• _Task description_:
Only the lines below, from the one with "Sn2PbSi5 & P-42m" through the one with "ScGeSe3 & R-3", are to be written out, exactly.

• _Records provided_:
==============================

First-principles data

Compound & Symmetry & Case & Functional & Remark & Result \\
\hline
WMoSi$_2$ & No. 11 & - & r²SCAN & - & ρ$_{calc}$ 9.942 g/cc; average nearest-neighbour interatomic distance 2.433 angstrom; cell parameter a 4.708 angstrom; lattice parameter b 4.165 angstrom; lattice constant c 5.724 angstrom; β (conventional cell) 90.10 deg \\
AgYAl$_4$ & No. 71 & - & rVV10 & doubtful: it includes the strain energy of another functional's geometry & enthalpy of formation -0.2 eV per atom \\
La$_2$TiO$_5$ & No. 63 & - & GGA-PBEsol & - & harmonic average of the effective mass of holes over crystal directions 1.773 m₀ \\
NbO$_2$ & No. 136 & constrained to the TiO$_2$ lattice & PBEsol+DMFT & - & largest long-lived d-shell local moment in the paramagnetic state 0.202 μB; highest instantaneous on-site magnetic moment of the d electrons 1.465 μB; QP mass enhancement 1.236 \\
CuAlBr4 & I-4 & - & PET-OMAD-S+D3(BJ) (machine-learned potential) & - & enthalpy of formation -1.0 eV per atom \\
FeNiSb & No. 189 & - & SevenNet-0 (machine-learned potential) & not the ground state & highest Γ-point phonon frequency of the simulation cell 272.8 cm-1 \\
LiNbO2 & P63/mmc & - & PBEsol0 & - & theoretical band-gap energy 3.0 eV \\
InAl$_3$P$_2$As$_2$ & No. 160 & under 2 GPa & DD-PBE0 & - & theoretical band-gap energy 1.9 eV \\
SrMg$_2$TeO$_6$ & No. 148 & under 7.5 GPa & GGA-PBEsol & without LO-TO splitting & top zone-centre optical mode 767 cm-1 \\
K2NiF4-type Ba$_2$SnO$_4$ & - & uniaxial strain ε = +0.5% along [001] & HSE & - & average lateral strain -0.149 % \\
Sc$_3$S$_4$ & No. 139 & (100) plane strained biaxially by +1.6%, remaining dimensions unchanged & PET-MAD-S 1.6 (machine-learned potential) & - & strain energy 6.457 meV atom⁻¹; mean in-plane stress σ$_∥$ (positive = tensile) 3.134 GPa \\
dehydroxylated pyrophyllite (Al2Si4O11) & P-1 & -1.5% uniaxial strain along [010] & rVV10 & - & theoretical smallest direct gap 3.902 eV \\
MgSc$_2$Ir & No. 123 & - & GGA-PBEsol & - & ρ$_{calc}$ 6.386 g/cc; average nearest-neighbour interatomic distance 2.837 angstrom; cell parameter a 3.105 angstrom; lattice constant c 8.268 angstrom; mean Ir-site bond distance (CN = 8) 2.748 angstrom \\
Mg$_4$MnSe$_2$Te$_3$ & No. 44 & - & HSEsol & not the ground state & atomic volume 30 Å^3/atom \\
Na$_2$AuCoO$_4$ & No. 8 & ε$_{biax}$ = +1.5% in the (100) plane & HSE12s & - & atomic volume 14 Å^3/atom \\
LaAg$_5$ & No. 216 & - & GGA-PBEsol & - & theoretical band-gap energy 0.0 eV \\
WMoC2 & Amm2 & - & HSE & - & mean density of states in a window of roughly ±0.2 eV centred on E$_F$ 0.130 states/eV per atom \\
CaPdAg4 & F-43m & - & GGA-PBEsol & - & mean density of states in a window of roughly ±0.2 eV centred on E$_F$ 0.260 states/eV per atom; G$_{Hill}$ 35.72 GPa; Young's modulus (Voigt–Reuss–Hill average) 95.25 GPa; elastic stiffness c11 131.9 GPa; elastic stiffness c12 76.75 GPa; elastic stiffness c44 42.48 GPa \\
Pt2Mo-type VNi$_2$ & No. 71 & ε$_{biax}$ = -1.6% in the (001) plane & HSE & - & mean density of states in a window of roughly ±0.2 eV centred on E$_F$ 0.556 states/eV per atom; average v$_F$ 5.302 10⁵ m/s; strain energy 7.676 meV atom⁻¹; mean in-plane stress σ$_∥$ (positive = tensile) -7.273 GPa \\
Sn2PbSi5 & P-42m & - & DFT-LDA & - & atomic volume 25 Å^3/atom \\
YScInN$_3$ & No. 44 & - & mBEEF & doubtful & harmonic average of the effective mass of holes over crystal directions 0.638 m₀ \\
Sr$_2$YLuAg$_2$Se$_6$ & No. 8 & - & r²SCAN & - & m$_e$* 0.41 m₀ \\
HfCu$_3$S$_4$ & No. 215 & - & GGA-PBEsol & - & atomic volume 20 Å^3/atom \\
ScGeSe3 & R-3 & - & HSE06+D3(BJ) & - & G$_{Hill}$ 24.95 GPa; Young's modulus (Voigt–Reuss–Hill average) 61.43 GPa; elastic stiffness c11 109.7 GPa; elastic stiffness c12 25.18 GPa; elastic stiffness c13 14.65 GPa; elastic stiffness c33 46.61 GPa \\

==============================

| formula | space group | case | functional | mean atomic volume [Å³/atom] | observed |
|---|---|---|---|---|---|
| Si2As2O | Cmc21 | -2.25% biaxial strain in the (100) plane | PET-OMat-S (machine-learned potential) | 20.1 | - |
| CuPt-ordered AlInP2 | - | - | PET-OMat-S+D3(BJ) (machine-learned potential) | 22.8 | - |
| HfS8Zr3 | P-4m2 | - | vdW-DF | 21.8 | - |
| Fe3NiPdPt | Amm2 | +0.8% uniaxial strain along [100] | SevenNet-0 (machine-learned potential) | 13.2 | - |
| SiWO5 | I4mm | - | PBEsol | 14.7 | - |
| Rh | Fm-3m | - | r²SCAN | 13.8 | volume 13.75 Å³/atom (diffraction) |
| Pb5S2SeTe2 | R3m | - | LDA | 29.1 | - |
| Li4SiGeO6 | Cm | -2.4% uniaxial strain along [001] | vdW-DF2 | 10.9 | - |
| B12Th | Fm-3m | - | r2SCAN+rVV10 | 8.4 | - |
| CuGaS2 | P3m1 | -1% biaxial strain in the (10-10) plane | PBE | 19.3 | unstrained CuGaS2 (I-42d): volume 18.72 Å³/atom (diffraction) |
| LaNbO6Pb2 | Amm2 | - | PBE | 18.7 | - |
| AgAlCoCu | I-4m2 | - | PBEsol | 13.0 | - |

==============================

• _Written response_:
Sn2PbSi5 & P-42m & - & DFT-LDA & - & atomic volume 25 Å^3/atom \\
YScInN$_3$ & No. 44 & - & mBEEF & doubtful & harmonic average of the effective mass of holes over crystal directions 0.638 m₀ \\
Sr$_2$YLuAg$_2$Se$_6$ & No. 8 & - & r²SCAN & - & m$_e$* 0.41 m₀ \\
HfCu$_3$S$_4$ & No. 215 & - & GGA-PBEsol & - & atomic volume 20 Å^3/atom \\
ScGeSe3 & R-3 & - & HSE06+D3(BJ) & - & G$_{Hill}$ 24.95 GPa; Young's modulus (Voigt–Reuss–Hill average) 61.43 GPa; elastic stiffness c11 109.7 GPa; elastic stiffness c12 25.18 GPa; elastic stiffness c13 14.65 GPa; elastic stiffness c33 46.61 GPa \\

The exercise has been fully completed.